Book review: The Historical David: The Real Life of an Invented Hero

by Joel Baden

★★★★★

This book hooked me from the beginning. Definitely a fun read, especially during the beginning of David’s career.

Uncovering the historical David is no small challenge—more difficult than pinpointing the historical Jesus, I believe—but Baden makes a valiant effort. His research is fraught with speculation, and he certainly has no qualms about taking a controversial stand, but who knows? He may be right more often than he is wrong. The point is that we simply cannot know; we can only put our reasoning caps on and try to make sense of the tangled story in the Bible, for that’s all we have to go on. So keep a few grains of salt handy when you open the cover on this one.

It is definitely a fascinating journey. Baden’s picture of David is not very flattering. Our favorite Biblical king comes off as a power-hungry scoundrel.  This is the story of a wilderness bandit who wields rogue diplomacy, military prowess, and ruthlessness en route to subjugating a kingdom for himself, ruled from his cultic center in the conquered Jerusalem.

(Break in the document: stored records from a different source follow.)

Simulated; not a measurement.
{"formula": "Ba2NiCuN", "space_group": "P4/mmm", "property": "orbital make-up of the electronic states", "method": {"name": "r²SCAN, with Löwdin's projections of the states", "program": "our DFT code", "known_error": "In our tests on 61 crystals, our DFT code and VASP agreed within 0.05 eV on a centre and 1 point on a share nine times in ten, but another choice of orbitals often changes a share by 10 to 60% of itself, and typically moves a centre by 0.1 eV, or by 0.3 for an early metal's d and 0.7 for a metal's p."}, "notes": ["Our DFT code projects the states on free atoms' orbitals, made orthogonal by Löwdin's method, and our own script averages over energy, so counts and shares are approximate.", "A shell's centre is the mean energy of the middle 80% of its filled states, over all its element's atoms, and its marks are the means around their 10% and 90% points. Its count includes its share of the bonds, so a formally empty shell has one too.", "What a shell has below the lowest energy that is counted, as in the 2s bands of N, O and F, is left out, so its count can be short.", "Energies are from the Fermi level, and states are counted down to −12 eV, or −17 for Ba 5p. A shell may have gaps between its marks, so its centre is a mean and needn't be a level. Weight in a distant band can pull a mark far out, and the centre too.", "Densities of states are of both spins, and are converged to about 5%, except beside narrow peaks and in dips. Those at the Fermi level are averaged over about 0.1 eV, so beside a steep edge they take in its tail.", "The rest of the states lies in shells that aren't named, such as most elements' outer s, or in no orbital, as between the atoms. Most metals' empty p shells aren't projected on, so their neighbours' counts and shares take in part of that weight.", "The empty d shell of Ba is projected on for the shares, and not for the counts.", "The d shell of Ba is wide enough to take in part of the neighbours' states, so its weight at the Fermi level can be too high.", "These states are calculated without spin–orbit coupling, which would split Ba 5p."], "values": {"filled_shells": {"Ba 5p": {"electrons_per_atom": 6.0, "centre_eV": -13.92, "lower_mark_eV": -14.8, "upper_mark_eV": -13.2}, "Ni 3d": {"electrons_per_atom": 8.6, "centre_eV": -2.33, "lower_mark_eV": -4.5, "upper_mark_eV": -1.3}, "Cu 3d": {"electrons_per_atom": 9.9, "centre_eV": -2.91, "lower_mark_eV": -3.1, "upper_mark_eV": -2.6}, "N 2p": {"electrons_per_atom": 4.4, "centre_eV": -3.87, "lower_mark_eV": -6.0, "upper_mark_eV": -1.3}}, "states_at_the_fermi_level_per_eV_per_atom": 0.45, "mean_states_per_eV_per_atom_in_ranges_from_the_fermi_level": {"−1.5 to 0 eV": 0.35, "−0.3 to 0 eV": 0.4, "0 to 0.3 eV": 0.63, "0 to 1.5 eV": 0.69}, "shares_at_the_fermi_level_percent": {"Ba 5d": 40, "Ni 3d": 24, "N 2p": 12, "Cu 3d": 1, "the rest": 22}, "states_at_the_fermi_level_per_eV_per_atom_of_its_element": {"Ba 5d": 0.45, "Ni 3d": 0.54, "Cu 3d": 0.025, "N 2p": 0.27}}, "structure": {"cell": {"a": 5.708, "c": 3.551}, "sites": [["Ba", "2e", 0, 0.5, 0.5], ["Ni", "1a", 0, 0, 0], ["Cu", "1c", 0.5, 0.5, 0], ["N", "1b", 0, 0, 0.5]], "relaxed_in": "r²SCAN", "starting_structure": "a calculated one from the Alexandria database"}, "ground_state": {"method": "r²SCAN", "program": "our DFT code", "energy_above_hull_meV_per_atom": 72, "magnetic_order": "none"}, "notes_on_the_results": {"notes": ["Within 1.5 eV of the Fermi level the density of states, per eV and atom and averaged over about 0.1 eV, is highest (0.95) at +0.50 eV. It stays above half of that from +0.03 to +1.08 eV. Within 1.5 eV of the Fermi level it is lowest (0.25) at −1.30 eV."]}, "run_times": {"this_property": ["Our DFT code, r²SCAN single point with density of states, 2 runs (5 atoms, 360 k-points, 2,736-point k-mesh for the density of states): 44 to 45 s each on 4 vCPUs (AMD EPYC).", "Of these, the runs added for the analysis of the shells (methods run: r²SCAN) used 3.0 vCPU-minutes.", "Of these, the runs added for the analysis of the Fermi level (methods run: r²SCAN) used 2.9 vCPU-minutes.", "A calculation may also rest on runs that weren't added for it."]}}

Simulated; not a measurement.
{"formula": "MgAg6Sn", "space_group": "P4/mmm", "property": "relaxed structure and formation energy", "method": {"name": "r²SCAN", "program": "dft", "known_error": "On alloys and other crystals with few anions or none in our tests, it missed measured formation enthalpies by 0.05 eV per atom and volumes by 1.5% on average. Its competing phases and elements may have used any of our builds. Put on one zero, their energies agreed within 0.13 meV per atom in nine of ten, but about one magnetic run in fifty ended in another state."}, "notes": ["A learned potential took the relaxation's first steps, and DFT finished it. No distortion of lower symmetry was looked for, except any that an order of spins or orbitals brings, so the crystal may be unstable against one.", "The values with spin–orbit coupling rest on a further run, with no atom moved. All the others leave it out.", "The hull is built from a list of measured and predicted phases of these elements, in the same method. Most of those were relaxed by a learned potential and then loosely by DFT, which in a few left the potential's cell as it was.", "In our tests the cohesive energies of 22 transition metals missed by 0.4 eV per atom on average, and a compound carries its elements' errors in proportion.", "The states at the Fermi level are averaged over about 0.1 eV.", "A label such as Ag1 counts that element's sites, in the structure's order.", "The formation energy is relative to hcp Mg, fcc Ag and grey Sn.", "Our list of phases has no other structure of this formula, so none was compared.", "r²SCAN puts grey tin, the reference for Sn, about 0.1 eV per atom too far below white tin, the metal (against the real difference in Mehl et al., arXiv:2010.07168). So a metal's formation energy can be about 0.1 eV too high for each Sn atom, as our fit to measured intermetallics also finds, with a wide scatter. That changes its energy above the hull only where elemental Sn is a competing phase."], "structure": {"cell": {"a": 5.86, "c": 4.218}, "sites": [["Mg", "1a", 0, 0, 0], ["Ag", "2f", 0, 0.5, 0], ["Ag", "4k", 0.2453, 0.2453, 0.5], ["Sn", "1c", 0.5, 0.5, 0]], "relaxed_in": "r²SCAN", "before_relaxation": {"source": "a calculated one from the Alexandria database", "space_group": "P4/mmm", "cell": {"a": 5.849, "c": 4.367}, "sites": [["Mg", "1a", 0, 0, 0], ["Ag", "2f", 0, 0.5, 0], ["Ag", "4k", 0.2452, 0.2452, 0.5], ["Sn", "1c", 0.5, 0.5, 0]]}}, "values": {"formation_energy_eV_per_atom": -0.039, "energy_above_hull_meV_per_atom": 27, "cohesive_energy_eV_per_atom": 2.81, "band_gap_eV": 0.0, "states_at_fermi_level_per_eV_per_atom": 0.3, "unenhanced_sommerfeld_coefficient_mJ_per_K2_per_mol_of_atoms": 0.7, "density_g_per_cm3": 9.06, "volume_Å3_per_atom": 18.1, "magnetic_order": "none", "formation_energy_with_spin_orbit_eV_per_atom": -0.039, "band_gap_with_spin_orbit_eV": 0.0, "states_at_fermi_level_with_spin_orbit_per_eV_per_atom": 0.3, "dimensions_of_bonding": 3, "is_polar": false, "nearest_neighbours_Å": {"Ag–Ag": 2.87, "Ag–Sn": 2.93, "Mg–Ag": 2.93}, "neighbours": {"Mg": "12 Ag at 2.93 Å [cuboctahedron]", "Ag1": "2 Mg at 2.93 Å, 2 Sn at 2.93 Å and 8 Ag at 2.96 Å [cuboctahedron]", "Ag2": "8 Ag (2 at 2.87, 4 at 2.96 and 2 at 2.99 Å), 2 Mg at 2.93 Å and 2 Sn at 2.98 Å [cuboctahedron]", "Sn": "12 Ag (4 at 2.93 and 8 at 2.98 Å) [cuboctahedron]"}, "lowest_mixture_of_other_formulas": [{"formula": "Mg3Ag13", "space_group": "P4mm", "share_of_atoms": 0.667, "formation_energy_eV_per_atom": -0.098, "structure_is_by_analogy": true}, {"formula": "Ag", "share_of_atoms": 0.208}, {"formula": "Sn", "share_of_atoms": 0.125}], "energy_above_that_mixture_meV_per_atom": 27}, "notes_on_the_results": {"notes": ["The relaxed crystal is itself among the listed phases, one from Alexandria.", "No lower state came from starting with parallel spins."]}, "run_times": {"relaxation_and_ground_state": ["The learned potential PET-MAD, first guess at the structure, which DFT may not use (8 atoms): 12 s on 4 vCPUs (Intel Xeon).", "r²SCAN single point, 5 runs (8 atoms): from 9 s (216 k-points, light settings) to 16 s (588 k-points) on 4 vCPUs (AMD EPYC), summing to 62 s.", "r²SCAN relaxation (8 atoms, 250 k-points, 5 steps): 16 s on 4 vCPUs (AMD EPYC).", "r²SCAN single point with band energies (8 atoms, 300 k-points, bands at 163 k-points): 17 s on 4 vCPUs (AMD EPYC).", "r²SCAN single point with density of states (8 atoms, 175 k-points, 1,400-point k-mesh for the density of states): 16 s on 4 vCPUs (AMD EPYC).", "r²SCAN+SOC single point with density of states (8 atoms, 175 k-points, 1,400-point k-mesh for the density of states): 19 s on 16 vCPUs (AMD EPYC).", "Together these used 13 vCPU-minutes."]}}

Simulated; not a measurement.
{"formula": "NaOCN", "space_group": "R3m", "property": "Pockels effect", "method": {"name": "r²SCAN perturbation theory for χ⁽²⁾, the Raman tensors, the Born charges and the vibrations at Γ, in a clamped cell at 0 K and at low optical frequency", "program": "The DFT code, with our own scripts for combining those by Veithen, Gonze and Ghosez's formula", "known_error": "In our tests on ten bulk crystals with gaps over 1.5 eV in r²SCAN, a main entry was typically 16% from the measured one and 0.6 to 1.3 times it, but three or four times off against films of AlN and GaN, and other entries were rougher."}, "notes": ["r is in Voigt's notation, with x along a and z along c. Symmetry gives the entries that aren't listed, and all change sign in the inverted crystal.", "Each largest value is over all polarisations of the light and directions of the field. The field's sense, which isn't given, is the one that makes r positive, and its parts' signs follow that.", "A field E changes the refractive index n by −n³rE/2.", "The CN groups are held in one orientation here. In a real crystal such groups often turn or are disordered, which can average their share of the effect away.", "The remaining notes are on the crystal's structure and ground state.", "A real form can lie above another if it is made at high pressure or temperature. DFT can also misrank two forms, as r²SCAN puts rutile above anatase, and hcp Co above bcc.", "The gap in r²SCAN is typically 20 to 30% too narrow, by our tests."], "caution": "The crystal's structure or ground state is in some doubt; see the notes after the results.", "structure": {"cell": {"a": 3.581, "c": 15.058}, "sites": [["Na", "3a", 0, 0, 0], ["C", "3a", 0, 0, 0.4961], ["O", "3a", 0, 0, 0.577], ["N", "3a", 0, 0, 0.4176]], "relaxed_in": "r²SCAN", "starting_structure": "a calculated one from the Materials Project"}, "values": {"largest_r_pm_per_V": 0.71, "largest_n3r_pm_per_V": 3.03, "largest_n3r_over_the_permittivity_along_the_field_pm_per_V": 0.58, "of_the_largest_r": {"light_polarised": "along c", "field": "along c", "electrons_part_pm_per_V": 1.04, "ions_part_pm_per_V": -0.32, "clamped_permittivity_along_the_field": 5.21, "vibrations_that_give_most": [{"frequency_cm-1": 227, "part_pm_per_V": -0.33, "kinetic_energy": "65% on Na, 15% on O and 11% on N"}, {"frequency_cm-1": 2270, "part_pm_per_V": 0.26, "kinetic_energy": "70% on C and 23% on N"}, {"frequency_cm-1": 1287, "part_pm_per_V": -0.25, "kinetic_energy": "54% on O and 44% on N"}]}, "r_pm_per_V": {"r33": -0.71, "r51": 0.33, "r22": 0.25, "r13": -0.08}, "electrons_parts_pm_per_V": {"r33": -1.04, "r51": -0.19, "r22": 0.07, "r13": -0.27}, "ions_parts_pm_per_V": {"r33": 0.32, "r51": 0.52, "r22": 0.18, "r13": 0.19}, "refractive_indices_for_light_polarised": {"across c": 1.377, "along c": 1.621}}, "measured": ["The measured refractive index is 1.629, for light polarised along c, by grain immersion in white light, on a powder (Swanson et al., NBS Monograph 25, Section 2, 1963).", "The measured refractive index is 1.39, for light polarised in the basal plane, by grain immersion in white light, on a powder (Swanson et al., NBS Monograph 25, Section 2, 1963).", "An index that is measured with visible or near-infrared light lies above its long-wavelength limit, and the more so the nearer the light is to the gap.", "Measured: refractive index 1.389 (F5_1 type, at 589 nm, in the basal plane).", "Measured: refractive index 1.627 (F5_1 type, at 589 nm, along c)."], "ground_state": {"method": "r²SCAN", "program": "dft", "energy_above_hull_meV_per_atom": 79, "magnetic_order": "none"}, "notes_on_the_results": {"notes": ["The electrons' response keeps r²SCAN's own gap, which is about 5.0 eV on its k-mesh, though a mesh can miss the band edges. The cell is clamped, as above its acoustic resonances, so the part that a piezoelectric strain adds is left out.", "The product n³r is largest for about the same light and field as r.", "The ratio of n³r to the clamped permittivity along the field is largest for about the same light and field as r.", "The remaining notes are on the crystal's structure and ground state.", "In a separate calculation of its elastic constants at 0 K, a strain lowered the structure's energy, so it came out mechanically unstable. These values are for it undistorted.", "The crystal lies 79 meV per atom above another structure of this formula, one from our own calculations in space group R-3c."]}, "run_times": {"this_property": ["r²SCAN DFPT Raman tensors and χ⁽²⁾ with their ground state (4 atoms, 5×5×5 k-mesh, 6×6×6 k-mesh for the density and further k-points of its own for the field's response): 8 s on 16 vCPUs (Intel Xeon).", "r²SCAN DFPT Γ-point phonons, permittivity and Born charges with their ground state (4 atoms, 196 k-points, further k-points of its own for the field's response): 15 s on 4 vCPUs (Intel Xeon 6975P-C).", "Together these used 3.1 vCPU-minutes."]}}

While David’s accomplishment was astounding—unifying the diverse villages and peoples of Judah, and then stealing the northern kingdom (Israel) out from under Saul—one struggles to imagine him a national ruler. At least not on the same terms as Solomon, the next king of Israel. Saul ruled Israel humbly from “under a tree,” then David doubled its size and built a palace and worship center around the ark of the covenant, but it was Solomon who elevated Israel into a glorious kingdom on the backs of slave laborers. This unlikely trio would build a monarchy out of an unruly wilderness that would last for four centuries.